Getting More Out of PEST/PESTLE/STEEPLED Analyses

There probably isn’t anyone reading this who has not been through a strategic planning exercise that attempts to use a structured approach to brainstorm opportunities and threats in an organization’s external environment. These are known by a variety of acronyms, including PEST (political, economic, socio-cultural, and technology), PESTLE (PEST plus legal and environmental), and STEEPLED (PESTLE plus ethical and demographic issues).

Unfortunately, far too many people come away from these exercises feeling frustrated that they have generated a laundry list of issues and related opportunities and threats, but little else.

Having been in those shoes many times over the years, at Britten Coyne we set out to develop a better methodology. Our primary goal was to enable clients to develop an integrated mental model that would enable them to maintain a high degree of situation awareness about emerging threats in a dynamically evolving complex adaptive system – i.e., the confusing world in which they must make decisions.

Our starting point was the historical observation that the causes that give rise to strategic threats do not operate in isolation from one another. Rather, they tend to unfold and accumulate in a rough chronological order, albeit with time delays and feedback loops between them that often produce non-linear effects.

As the economist Rudiger Dornbusch famously observed, “a crisis takes a much longer time coming than you think, and then it happens much faster than you would have thought.” The ancient Roman philosopher Seneca observed this same phenomenon far earlier, noting that, “fortune is of sluggish growth but ruin is rapid.”
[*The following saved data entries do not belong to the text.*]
HfTi₃Si₂C₆ (P3m1) was studied in PBEsol, where its calculated E_g (direct) equals 0.826 eV.
Within mBJ, Mg₃S₂Se (R3m) is found to have a calculated E_g (direct) of 4.275 eV.
InSiTe₃ (P-31m) (ε_[1-100] = -1.6%, uniaxial) was studied in HSE06+D3, where its calculated E_g (direct) equals 1.286 eV, its strain energy per atom equals 1.830 meV atom⁻¹ and its σ_uniaxial (tensile > 0) equals -1.191 GPa.
Within HSE06, Fr₃CsPt₂H₄ (Amm2) is found to have a calculated E_g (direct) of 2.067 eV.
In₃AlP₃As (Pmm2) (lattice parameters set to Ga₃AlP₃As values) was studied in EV93, where its calculated E_g (direct) equals 1.763 eV.
cadmium cyanamide (CdCN₂) (I-4m2) was studied in M06-SX, where its calculated E_g (direct) equals 4.500 eV.
Within CAM-B3LYP, fluorine (F) (P6₃/m) (at p = 2 GPa) is found to have a calculated E_g (direct) of 10.18 eV.
Within PBEsol, lanthanum lutetium oxide (LaLuO₃) (P6₃/mmc) is found to have a calculated E_g (direct) of 3.192 eV. Experimentally, LaLuO3 (Pnma) has an optical gap of 5.6 eV (at an unstated temperature, on a single crystal).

Computed values

Task: estimate the r²SCAN result for tetragonal Ag3MgBa2As4 [P-4m2].
Answer: volume 23.7 Å³/atom

Task: estimate the r²SCAN result for Hf5TaRu6 [Immm].
Answer: volume 16.6 Å³/atom

Q: What does r²SCAN give for tetragonal ZnVTi2C [P4/mmm]?
A: The volume is 13.7 Å³/atom.

Task: estimate the r²SCAN result for trigonal Pt4Pd7Rh [P-3m1].
Answer: volume 15.0 Å³/atom

Q: What does r²SCAN give for UCu5Sn [P63/mmc]?
A: The volume is 15.5 Å³/atom.

Task: estimate the r²SCAN result for rhombohedral AlPd2Sr [R-3m].
Answer: volume 22.1 Å³/atom

Task: estimate the r2SCAN+rVV10 result for monoclinic Pb2TlCl5 [P21/c].
Answer: volume 27.1 Å³/atom
Measurements on Pb2TlCl5 (P21/c) find a volume of 27.68 Å³/atom (diffraction).

Q: What does r²SCAN give for tetragonal Co2DySi2 [I4/mmm]?
A: The volume is 14.4 Å³/atom.
In the lab, Co2DySi2 (I4/mmm) shows a volume of 14.71 Å³/atom (diffraction).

Computed values

| Compound | Space group | Theory | net magnetization [μ_B/atom] |
|---|---|---|---|
| BeAs2O6 | C2/c | r²SCAN+rVV10 | 0.00 |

Simulation summary

When Mg₃Ag₂Al (#123) is calculated with r²SCAN, the avg. Bader vol. (Mg) is 6.3 Å3, the avg. Bader vol. (Ag) is 30.1 Å3 and the avg. Bader vol. (Al) is 30.9 Å3.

The following chart highlights that the changes we observe in different areas at any point in time are actually part of a much more complex and integrated change process.


In our experience, you develop situation awareness about the dynamics of this system by asking these three questions about each issue area:

  1. What are the key trends and uncertainties – i.e., those that could have the largest impact in terms of the threats they could produce (or, from a strategy perspective, the opportunities)?

  1. What are the key stocks and flows within each area? This systems dynamics approach focuses attention on one of the key drivers of non-linear change in complex adaptive systems – accumulating or decumulating stocks (e.g., levels of debt or inequality, or the capability of a technology) that reach and then exceed the system's carrying capacity. While media attention typically focuses on flows (e.g., an annual earnings report or this year’s government deficit), major discontinuities in the state of a complex adaptive system are often caused by stocks reaching a critical threshold or tipping point.

  1. What are the key feedback loops at work, both within each area, and between them? Positive feedback loops are especially important, as they can cause flows to rapidly accelerate and quickly trigger substantial nonlinear effects both within a given issue area and often across others as well.

With a better (but certainly not perfect) understanding of the key elements in a complex adaptive system, and the relationships between them, you are in a far better position to identify potential discontinuities (and their cascading impacts over time) in order to develop more accurate estimates of how the system of interest could evolve in the future, and the threats and opportunities it could produce.

To be sure, another feature of complex adaptive systems is that due to their evolutionary nature, forecast accuracy tends to decline exponentially as the time horizon lengthens. The good news, however, is that as many authors have shown (e.g., “
How Much Can Firms Know?” by Ormerod and Rosewell), even a little bit of foresight advantage can confer substantial benefits when an individual, organization, or nation state is competing in a complex adaptive system.